Kent’s Millennium Elementary School awarded for ‘green’ practices

As they began a tour of Millennium Elementary School, an official from the Washington's Office of the Superintendent of Public Instruction said that "if at some point someone sees a recycling bin, I can get rid of this."

Kent School District Superintendent Edward Vargas speaks with district Environmental Services Supervisor Beth Gilbertson as they walk down the nature trail at Millennium Elementary School.

Kent School District Superintendent Edward Vargas speaks with district Environmental Services Supervisor Beth Gilbertson as they walk down the nature trail at Millennium Elementary School.

As they began a tour of Millennium Elementary School, an official from the Washington’s Office of the Superintendent of Public Instruction said that “if at some point someone sees a recycling bin, I can get rid of this.”

Considering the Kent School District received the U.S. Department of Education’s Green Ribbon School Award, that shouldn’t be too difficult.

School district officials used Millennium Elementary to show off its sustainability practices, including a commitment to ecological education and green practices. Delegates from the Department of Education, as well as the Washington Office of the Superintendent of Public Education and Environmental Protection Agency, were present for the tour.

The Green Ribbon School Award is given to schools and districts that demonstrate environmental consciousness in its construction and resource use, and transferring those ideas to student health and education.

Inspiring other schools to adopt green policies, said Andrea Falkner with the Department of Education, was the goal of the award and subsequent tours. By raising publicity, the Department of Education and Department of Ecology hope to inspire other schools apply for the award.

Falkner, the Green Ribbon program’s director, said that the DOE doesn’t have a lot of money to fund sustainable buildings for schools.

“It’s mostly at the state and local level,” she said. “We have to use our pulpit to raise awareness about outstanding schools.”

She explained that even though there isn’t any grant money awarded for a Green Ribbon, the school or district can use the award and recognition to leverage funds from other grants and organizations.

The crowd – dressed in blazers, blouses and business suits – looked slightly unusual as it made its way through the school’s nature path to the water retention basin. The nature path was installed and improved on by local Eagle Scout projects, and the retention basin holds 1.2 million gallons of water, which it uses to irrigate the school’s lower playing field.

“The trail just kind of provides its own little science lab,” said Principal Carla Janes, who discussed how the nature path and pond enhance learning. While most grades at Millennium don’t have a comprehensive curriculum in ecology and sustainability, the school’s environmental efforts are useful for teaching fifth-graders about environmentalism.

Delegates continued their tour of the facility, listening to talking points from Beth Gilbertson, the district’s Environmental Services Supervisor. She emphasized the number of different ways in which the school operated off the grid, such as exterior brickwork designed to shunt water to reclamation areas or the subterranean geothermal pumps used to heat and cool the building.
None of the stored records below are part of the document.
O 4.566 5.731 13.082
O 9.918 0.075 13.384
O 2.182 6.878 13.388
Si 5.101 1.546 13.527
O 2.45 4.179 13.464
Ga 5.75 9.207 13.527
O 5.923 0.141 13.638
O 10.221 5.515 13.641
Zn 8.503 7.894 13.555
Zn 7.901 0.224 13.674
O 10.399 8.406 13.676
O 1.36 10.181 13.748
In 5.954 4.228 13.895
Si 3.11 5.635 13.896
In 1.891 2.033 13.966
O 8.204 2.114 13.995
O 10.847 2.694 14.141
Si 10.821 9.905 14.122
O 6.625 7.761 14.402
O 4.063 9.225 14.504
O 5.092 2.538 14.777
Si 9.449 2.557 14.964
Si 9.742 5.465 15.184
O 8.638 6.661 15.408
O 9.072 4.037 15.526
O 6.346 5.304 15.542
O 3.408 5.665 15.488
Si 6.982 6.739 15.625
O 10.338 10.039 15.681
O 2.122 2.047 15.941
O 0.021 5.699 16.126
Si 4.033 9.71 16.069
O 9.693 1.556 16.206
O 5.356 10.618 16.253
O 2.72 10.538 16.493
O 7.872 10.764 16.478
Si 9.477 0.013 16.637
Si 3.574 5.133 17.013
O 6.632 7.416 17.049
Si 2.459 1.032 17.115
O 4.385 3.76 17.066
O 4.203 8.485 17.098
Si 6.483 0.199 17.231
O 6.302 1.801 17.379
O 2.074 4.96 17.627
Si 0.557 5.516 17.626
Si 4.953 2.54 17.927
Si 5.239 7.52 17.876
O 3.775 1.432 17.996
O 4.428 6.133 17.971
O 1.239 0.99 18.176
O 9.92 10.761 18.162
O 0.532 6.998 18.287
O 10.566 4.543 18.471
O 6.401 10.553 18.715
Si 10.906 0.727 19.017
O 10.033 2.067 19.28
O 5.707 8.094 19.328
O 5.355 3.093 19.407
O 2.562 8.106 19.617
Si 10.317 3.578 19.744
Si 1.115 7.381 19.73
Si 5.827 9.624 19.898
O 0.302 0.041 20.415
O 3.114 4.038 20.373
O 4.303 9.961 20.358
O 0.122 8.4 20.502
Si 4.69 3.862 20.644
O 1.298 6.026 20.584
O 0.644 3.497 20.652
O 9.105 4.137 20.691
O 5.265 5.367 20.859
Si 3.293 8.819 20.884
Si 1.761 4.561 21.057
O 6.712 9.823 21.231
Si 0.573 9.739 21.312
O 2.133 9.563 21.733
O 4.013 7.643 21.755
O 4.918 3.027 22.012
Si 4.997 6.401 22.073
Si 8.793 3.992 22.272
O 6.456 6.979 22.433
O 7.501 3.064 22.51
O 1.927 4.64 22.653
O 10.745 9.895 22.668
Si 6.671 10.38 22.772
O 6.033 0.866 22.875
O 8.889 8.057 22.917
Si 6.072 2.464 22.989
O 10.118 3.446 23.017
O 8.512 5.431 23.028
Si 7.825 6.898 23.247
O 8.236 10.585 23.183
O 4.361 5.54 23.324
Si 9.404 9.515 23.438
O 5.895 9.377 23.749
Si 2.907 5.011 23.864
O 5.756 2.941 24.512
Si 10.5 3.455 24.596
O 2.292 6.302 24.644
O 0.671 2.383 24.844
O 2.943 3.654 24.772
O 7.52 6.946 24.85
O 9.795 9.509 25.004
O 2.826 0.865 25.066
O 2.716 9.027 25.052
O 10.819 4.94 25.219
O 9.063 3.157 25.335
Si 2.187 2.347 25.421
In 5.996 8.427 25.531
In 8.666 5.283 25.668
Si 2.705 7.498 25.652
Si 2.99 10.435 25.858
Si 5.914 3.269 26.09
O 4.277 7.21 26.056
O 7.229 10.163 26.097

A periodic cell (Ga20In20O151Si35Zn20), relaxed in r2SCAN:
246
Lattice="11 0 0 0 11 0 0 0 26.3236" pbc="T T T"
Si 9.333 10.022 0.016
O 7.64 10.018 0.083
O 4.778 10.31 0.057
O 6.676 1.931 0.419
O 1.567 7.49 0.527
O 4.633 3.817 0.567
Zn 0.454 5.801 0.571
Ga 6.314 0.171 0.724
Zn 8.691 2.35 0.737
O 2.179 2.529 0.735
O 2.131 10.451 0.832
In 5.441 5.837 0.947
O 9.552 6.057 0.95
O 9.474 0.621 1.074
O 6.697 7.5 1.132
O 10.041 9.067 1.146
In 8.689 7.597 1.913
Ga 0.947 8.757 1.896
Zn 3.007 3.918 1.984
In 1.919 1.038 2.214
O 1.07 4.77 2.2
O 9.008 3.386 2.316
O 6.09 10.792 2.485
O 4.33 5.439 2.691
Zn 4.644 9.402 2.705
O 2.729 8.482 2.839
Ga 10.705 3.663 2.909
O 10.957 7.511 3.08
O 0.755 10.275 3.146
O 6.014 2.869 3.18
O 0.452 2.05 3.325
O 3.538 10.955 3.332
O 3.148 2.568 3.448
Zn 7.869 2.536 3.585
O 8.186 8.57 3.679
Ga 5.571 4.538 3.803
Zn 3.686 7.021 3.756
O 7.032 5.656 3.939
Zn 0.822 5.956 3.91
Zn 7.432 10.314 3.867
In 5.059 1.225 4.015
Ga 2.269 9.869 4.158
O 8.572 0.849 4.265
O 5.158 8.246 4.261
O 10.408 4.578 4.55
In 10.661 0.64 4.663
In 9.98 8.214 4.804
O 2.439 6.165 4.942
Zn 6.851 7.432 4.886
Ga 2.583 2.239 5.184
O 6.182 10.903 5.282
O 1.773 0.588 5.395
In 8.428 4.973 5.396
O 4.783 4.604 5.466
O 7.319 3.174 5.595
O 2.666 9.034 5.713
O 10.588 9.876 5.784
O 4.284 1.914 5.924
O 8.614 6.993 5.871
Zn 5.051 9.335 5.976
O 0.212 7.035 6.113
O 10.134 1.888 6.322
O 1.893 3.583 6.289
Ga 3.173 5.008 6.293
In 7.949 1.252 6.386
Zn 10.895 3.683 6.362
Ga 1.915 7.553 6.526
Ga 5.647 3.523 6.75
O 6.225 7.95 6.947
O 9.462 4.797 7.308
In 2.006 10.51 7.255
O 3.035 6.411 7.454
Ga 10.019 6.65 7.514
O 8.172 10.515 7.502
O 6.155 1.842 7.621
O 4.259 10.158 7.575
Ga 4.525 0.978 7.673
O 6.609 4.924 7.669
Zn 10.046 9.849 7.661
O 4.026 3.925 7.918
Ga 7.526 8.833 7.9
O 2.76 1.285 8.201
O 1.589 8.639 8.185
O 9.229 8.141 8.304
Zn 10.383 1.681 8.354
Zn 5.661 6.612 8.365
O 0.335 0.016 8.474
O 8.51 2.232 8.462
Ga 2.414 3.057 8.456
Ga 7.973 4.037 8.612
O 0.574 3.275 8.748
O 0.371 6.174 8.787
Ga 6.84 1.464 9.417
In 2.289 6.976 9.411
O 4.359 7.631 9.496
O 6.843 9.072 9.611
O 5.046 0.716 9.688
Ga 10.779 4.692 9.665
In 4.765 9.614 9.742
O 6.638 3.296 9.934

Gilbertson stressed that it’s important to incorporate different aspects of the community with a Green Ribbon School, such as Eagle Scout projects that improve ecology at a school or partnering with the city to get elementary school students to plant trees. Sustainability also goes into high school curriculum, by teaching students about how ecology factors into their daily lives and the environment they live in.

This will be the second year the Department of Education has bestowed Green Ribbon Awards since its inception in 2012. To be recognized as a Green Ribbon School, a school must meet three goals to reduce its environmental impact, improve the health of its students and staff and incorporate these practices in its curriculum.

Margo Young, visiting from the Environmental Protection Agency’s branch in Seattle, said the whole school impressed her.

“It’s not every day you see a school with its own water retention basin,” she said.